Nikki Haley Proposes Mandatory Drug Tests For Recipients Of Unemployment Benefits
If South Carolina gubernatorial candidate Nikki Haley had her way, her state's unemployed would be subjected to mandatory drug testing in order to receive unemployment benefits.
"I'm gonna push to make sure that if someone fails a drug test in this state, that we are not gonna pay benefits," Haley said at a press conference outside the S.C Department of Employment and Workforce. "That's something I'm gonna push for, I think people of this state deserve that. Personal responsibility matters and we're gonna continue to fight that fight."
Haley's proposal builds off a piece of legislation that was brought before the South Carolina Senate last year.
South Carolina's The State reports:
The idea was proposed last year during Legislative debate, but some argued denying benefits to those who fail a drug test is unconstitutional. State Sen. David Thomas, R-Greenville, proposed the department conduct a urine drug test on a random sample of 500 first-time benefit recipients, and report the findings to the General Assembly by Nov. 1.
If more than 10 percent of the random sample tested positive for drug use, then 3 percent of all new benefit recipients would have to be drug tested going forward as of Feb. 1, 2011. The legislation, which was withdrawn, would also have required lawmakers to be drug tested.

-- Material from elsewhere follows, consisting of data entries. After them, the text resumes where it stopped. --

First-principles data

cubic zinc peroxide, (001) surface plane, d_slab = 4.9 Å / TM / CBM depth below vacuum 3.1 eV
CuPdPt2Sc4 (space group #166), Ga_Pt, site fraction 1/8 / HSE (remark: doubtful) / substitution energy 1.4 eV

DFT results

SevenNet-0 (machine-learned potential) run on ordered Mg0.5Zn0.5Se (P4/mmm, No. 123) finished: lowest zone-center optical phonon frequency (negative if imaginary) = 18.52 cm-1
rSCAN run on GeNi2Pd2Ta (P4mm, No. 99) finished: density of states within about 0.2 eV of the Fermi energy = 0.376 states/eV per atom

We ran r²SCAN on NaAgGaF<sub>6</sub> [P4<sub>2</sub>nm, No. 102] and found that its average Bader charge of Na is 0.91 e, its average Bader charge of Ag is 1.32 e, its average Bader charge of Ga is 2.20 e and its average Bader charge of F is -0.74 e.

We ran r²SCAN on Pt2Cu2P [Ccc2] and found that its average Bader charge of Pt is -0.37 e, its average Bader charge of Cu is 0.40 e and its average Bader charge of P is -0.07 e.

We ran r2SCAN+U on Cs<sub>3</sub>In<sub>2</sub>PuBr<sub>9</sub> [C2/m, No. 12] and found that its average Bader charge of Cs is 0.89 e, its average Bader charge of In is 0.93 e, its average Bader charge of Pu is 1.90 e and its average Bader charge of Br is -0.71 e.

When MoFeB [Pnma] is calculated with r²SCAN, the average Bader charge of Mo is 0.77 e, the average Bader charge of Fe is 0.19 e and the average Bader charge of B is -0.96 e.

Simulation summary

GLLB-SC predicts that PbGe2Si3N8 (R-3m) has a me* of 0.30 m0.

r²SCAN predicts that SrPb3S4 (Pm-3m) has a me* of 0.18 m0.

GGA-PBEsol predicts that KNa2P (Fm-3m) has a me* of 0.12 m0.

TASK gives BaBeSbH (P3m1) a me* of 0.56 m0.

GGA-PBEsol gives ordered Ga0.2Al0.8Sb (I-4) (remark: doubtful) a me* of 0.16 m0.

vdW-DF3-opt2 predicts that GaYSc2N4 (C2/m) has a me* of 0.33 m0.

HSE06 gives CdHgSTe (Pm) a me* of 0.07 m0.

SCAN gives AlInPSb (P-4m2) a me* of 0.08 m0.

mBJ gives ZnRbP (P4/nmm) a me* of 0.30 m0.

rVV10 gives SnIn2F4 (I4/mmm) a me* of 0.32 m0.

GGA-PBEsol gives Mg3HgSe3Te (P3m1) a me* of 0.10 m0.

r²SCAN gives AlInSc2N4 (P2/m) a me* of 0.53 m0.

According to a jobs report, the unemployment rate has recently increased to 11 percent in the Palmetto State, a point and a half above the national 9.5 percent rate. The State reports that South Carolina now was more than 236,000 jobless workers.
Back in June, Sen. Orrin Hatch (R-Utah) proposed a similar bill to a very mild reception. While some senators applauded the idea as a plan to ensure that federal dollars did not end up supporting a drug habit, others found it to be a potentially costly villainization of the unemployed.
Nikki Haley faces Democratic State Senator Vincent Sheheen in November. She has consistently held a lead over him in the polls.